Mclelland adds, “clearly Peter gave in to the ethnic bias of the arriving Jewish contingent. It is doubtful that he actually changed his theological view as to the status of Gentiles before God. Obviously, he had not fully thought through how his theology had to adjust his relations with all persons, in spite of the continued bias of some. Peter, it seems, was not alone in this problem of integrating faith with living, since even Barnabas followed his example, as well as other Jews present.”[7]

Make no mistake, there have been, and still are instances in Church leadership where genuine believers, may sense they are grounded theologically yet, apply ungodly practices that contradict not only what they profess to believe, but more pressing, the very commands of God’s word. In such instances, confession, repentance, and the fruits of repentance must become the focus, as was with Peter, who remind you, was an Apostle.

These two examples provide sound preventative measures of CRT’s claim from being implemented in local churches. Compassion, equity, and repentance can be embodied by God’s beloved community and when these attributes are seen, it provides a strong kingdom witness to the watching world.

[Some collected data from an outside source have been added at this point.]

Computed values

optB88-vdW//rev-vdW-DF2 gives IrF6 (iridium hexafluoride) (Pnma) (remark: open d shells are described poorly without a U; only collinear orders in a small cell were searched) a M_tot per f.u. of 0.00 μB and a largest atom-resolved magnetic moment of 1.63 μB.

optB88-vdW//rev-vdW-DF2 gives VBr2 (vanadium(II) bromide) (C2/m) (remark: open d shells are described poorly without a U; only collinear orders in a small cell were searched) a M_tot per f.u. of 0.00 μB and a largest atom-resolved magnetic moment of 2.60 μB.

r2SCAN+rVV10//rev-vdW-DF2 gives Cu4O3 (Fddd) (remark: open d shells are described poorly without a U; only collinear orders in a small cell were searched) a M_tot per f.u. of 0.00 μB and a largest atom-resolved magnetic moment of 0.57 μB. Experimentally, Cu4O3 (I41/amd) has an ordered moment of 0.46 μB (for Cu, on Cu²⁺, the only magnetic site, by neutron diffraction, on a natural single crystal).

RPBE//rev-vdW-DF2 predicts that MoOBr3 (molybdenum(V) oxybromide) (P21/c) (remark: open d shells are described poorly without a U; only collinear orders in a small cell were searched) has a M_tot per f.u. of 0.00 μB and a largest atom-resolved magnetic moment of 0.75 μB.

r2SCAN+rVV10//rev-vdW-DF2 predicts that CuBr2 (cupric bromide) (C2/m) (remark: has imaginary modes; open d shells are described poorly without a U; only collinear orders in a small cell were searched) has a M_tot per f.u. of 0.99 μB and a largest atom-resolved magnetic moment of 0.50 μB. When CuBr2 (C2/m) is measured, the ordered moment is 0.39 μB (for Cu, at 1.8 K, by neutron diffraction, on a powder).

optB88-vdW//rev-vdW-DF2 gives WOF3 (P212121) (remark: open d shells are described poorly without a U; only collinear orders in a small cell were searched) a M_tot per f.u. of 0.82 μB and a largest atom-resolved magnetic moment of 0.66 μB.

rev-vdW-DF2 gives ZrCl3 (P63/mcm) (remark: has imaginary modes; open d shells are described poorly without a U; only collinear orders in a small cell were searched) a M_tot per f.u. of 0.13 μB and a largest atom-resolved magnetic moment of 0.10 μB.

r2SCAN+rVV10//rev-vdW-DF2 gives rutile vanadium dioxide (remark: has imaginary modes; open d shells are described poorly without a U; only collinear orders in a small cell were searched) a M_tot per f.u. of 1 μB and a largest atom-resolved magnetic moment of 1.07 μB.

rev-vdW-DF2 gives tolbachite (CuCl2) (C2/m) (remark: open d shells are described poorly without a U; only collinear orders in a small cell were searched) a M_tot per f.u. of 0.98 μB and a largest atom-resolved magnetic moment of 0.50 μB. Experimentally, it has an ordered moment of 0.5 μB (monoclinic layered, for Cu, 2 K, neutron powder diffraction).

RPBE//rev-vdW-DF2 gives fcc rhodium monohydride (remark: only collinear orders in a small cell were searched) a M_tot per f.u. of 0.34 μB and a largest atom-resolved magnetic moment of 0.34 μB.

RPBE//rev-vdW-DF2 gives Sc5Cl8 (pentascandium octachloride) (C2/m) (remark: has imaginary modes; open d shells are described poorly without a U; only collinear orders in a small cell were searched) a M_tot per f.u. of 0.43 μB and a largest atom-resolved magnetic moment of 0.33 μB.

First-principles data

[DFT (LDA)] rhombohedral CrBr3, ultrathin sheet, 1 layer: ionization potential = 6.28 eV
[DFT (PBEsol)] SiO2 (C222_1, No. 20), (110) slab, 4.3 Å film: surface energy = 0.55 J/m² [measured: SiO2 (phase not stated): mean surface energy = 0.287 J/m²]
[PBEsol+D3] BeCd4Se2Te3 (Cm, No. 8), (010) slab, 4.3 Å film: electron affinity = 3.30 eV
[DFT (PBE)] rutile TiO2: mean electronic relative permittivity = 7.924, long-wavelength refractive index (mean over directions) = 2.815 [measured: electronic permittivity = 7 (rutile), refractive index = 2.616 (rutile, at 589 nm, lower of two principal indices)]
[r²SCAN+D3(BJ)] HfSSe (P-3m1, No. 164), phosphorus substituting for sulfur (PS), 1 in 8: lattice constant a = 3.683 Å, lattice constant c = 11.93 Å, mean distance from the doped site to its 3 nearest neighbours = 2.533 Å, change in volume per atom = -1.171 %
[hybrid DFT (HSE06)] InScNP (R3m), (11-20) surface, 7.5 Å film: electron affinity = 3.27 eV
[DFT (PBEsol)] rock-salt CsBr, neutral bromine vacancy defect (VBr), 32-atom cell: mean outward shift of the defect site's first shell of neighbours = 0.024 Å, largest shift of a host atom = 0.024 Å
[DFT (PBEsol)] Zr4AuP (P4/mcc, No. 124): lowest optical phonon at the zone centre (negative if imaginary) = 85.30 cm⁻¹
[DFT (PBEsol)] CdHgZnSe3 (P3m1, No. 156), (11-20) slab, 8.4 Å film: mean distance to the nearest neighbour = 2.502 Å, distance between the film's outermost nuclei = 7.075 Å, shortest distance between two atoms = 2.387 Å
[DFT (PBE)] Mg5CdO6 (C2/m, No. 12), (100) slab, 4.6 Å film: surface energy = 2.31 J/m²
[DFT (PBE)] TaW2 (Fmmm, No. 69), (100) slab, 4.8 Å film (remark: doubtful: the cells may differ in a second way, such as a distortion that only some of them made, so their differences needn't come from the stated change): work function = 3.99 eV
[DFT (LDA)] InAlN2 (P3m1, No. 156), (11-20) slab, 10.0 Å film (remark: doubtful: it includes the strain energy of another functional's geometry): surface energy = 1.66 J/m²
[DFT (PBE)] YB6 (Pm-3m), (111) surface, 4.7 Å film: mean distance to the nearest neighbour = 1.791 Å, distance between the film's outermost nuclei = 3.144 Å, shortest distance between two atoms = 1.623 Å
[DFT (PBE)] FeB-type TiSi, (100) slab, 13.1 Å film: surface energy = 2.33 J/m²
[DFT (PBEsol)] GaAl4As3Sb2 (R3m, No. 160), (11-20) slab, 6.2 Å film: electron affinity = 5.04 eV
[PBE+D3(BJ)] YTaBr7Cl (P1, No. 1): volume = 32.1 Å³ per atom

Computed values

When monoclinic Ca2MnSbO6 (C2/m) (shear strain of +3.6% between the [001] and [010] directions) is calculated with r²SCANh (remark: not the ground state), the calculated energy gap is 2.02 eV. We ran PBEsol on In (Im-3m) and found that its electronic density of states near the Fermi level (within about 0.2 eV) is 0.456 states/eV per atom, its mean carrier speed at the Fermi energy is 15.00 10⁵ m/s, its elastic stiffness constant C11 is 42.94 GPa, its elastic stiffness constant C12 is 43.63 GPa and its elastic stiffness constant C44 is 12.97 GPa. We ran r2SCAN on AlIn2N2P (P3m1) (+2.25% shear strain between [11-20] and [1-100]) and found that its calculated energy gap is 0.00 eV. We ran GAM on triclinic FeRh2S4 (P-1) and found that its net magnetic moment μ is 0.00 μB per atom.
Crystal	Symmetry	Case	Theory	Average volume per atom [Å³ per atom]	measured
orthorhombic Mg2BaO3	Cmc21, orthorhombic	ISPIN = 1	DFT-r2SCAN	15	-
tetragonal Sm2O2Te	I4/mmm, tetragonal	-	r2SCAN+rVV10	20	volume = 20.23 Å³/atom (diffraction)
trigonal Mo2In18TeO36	P-3, trigonal	-	DFT-HSE06	12	-
half-Heusler NbIrGe	F-43m	-	DFT-r2SCAN	18	NbIrGe (Pnma): volume = 15.52 Å³/atom (diffraction)
Al2Si2O7	C2/c	-	r2SCAN0	10	-
alpha-Bi2Te3	-	-	r2SCAN+D4	35	volume = 33.95 Å³/atom (diffraction)
orthorhombic Ti3Y2O8Cl2	Pbcn, orthorhombic	-	DFT-r2SCAN	14	-
orthorhombic Ir5Mo3	Amm2, orthorhombic	-	DFT-r2SCAN	15	-
monoclinic Cd2HgTe2Se	Cm, monoclinic	-	r2SCAN+rVV10	32	-
trigonal Zr9Te17	P3m1, trigonal	ISPIN = 1	r2SCAN+rVV10	32	-
rhombohedral MgLu16O24	R3, rhombohedral	ISPIN = 1	DFT-r2SCAN	14	-
tetragonal TiHfN2	P4/mmm, tetragonal	-	r2SCAN+rVV10	11	-
Nb6InAl	Pm-3	-	DFT-r2SCAN	18	-
CdIn2Se4	I-42m	-	DFT-r2SCAN	29	-
Ni2MnGe	I4/mmm	-	DFT-r2SCAN	12	-
Pd8In2S	P4/mmm	-	DFT-r2SCAN	16	-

[1] The Nation of Gods and Earths identifies those of Latino as “brown” which is one of the 16 shades of Black that every Original Man, Woman, and Child embody to bear witness as being God Allah in the flesh. Universal Shaamgaud Allah, “The Universal Flag”, https://ngeinla.weebly.com/the-universal-flag-by-universal-shaamgaud-allah.html

[2] “The Truth About Mexicans”, https://israelunite.org/wp-content/uploads/2016/04/THE_TRUTH_ABOUT_MEXICANS-ENGLISH.pdf

[3] Drew Ali, The Circle Seven Koran, Chapter 45:7; 47:7.

[4] Emil Schürer, “Alexandrians in Jerusalem,” Jewish Encyclopedia, n.p. http://www.jewishencyclopedia.com/articles/1176-alexandrians-in-jerusalem

[5] John B. Polhill, Acts. (The New American Commentary. Nashville: Broadman & Holman Publishers, 1992), Volume 26, 179.

[6] Thomas Constable, “Dr. Constable’s Notes on Galatians”, 2020 edt., https://planobiblechapel.org/tcon/notes/pdf/galatians.pdf, 41.

[7] S.E., McClelland, Galatians, In Evangelical Commentary on the Bible, Vol. 3, (Grand Rapids, MI: Baker Book House, 1995), 1008-1009.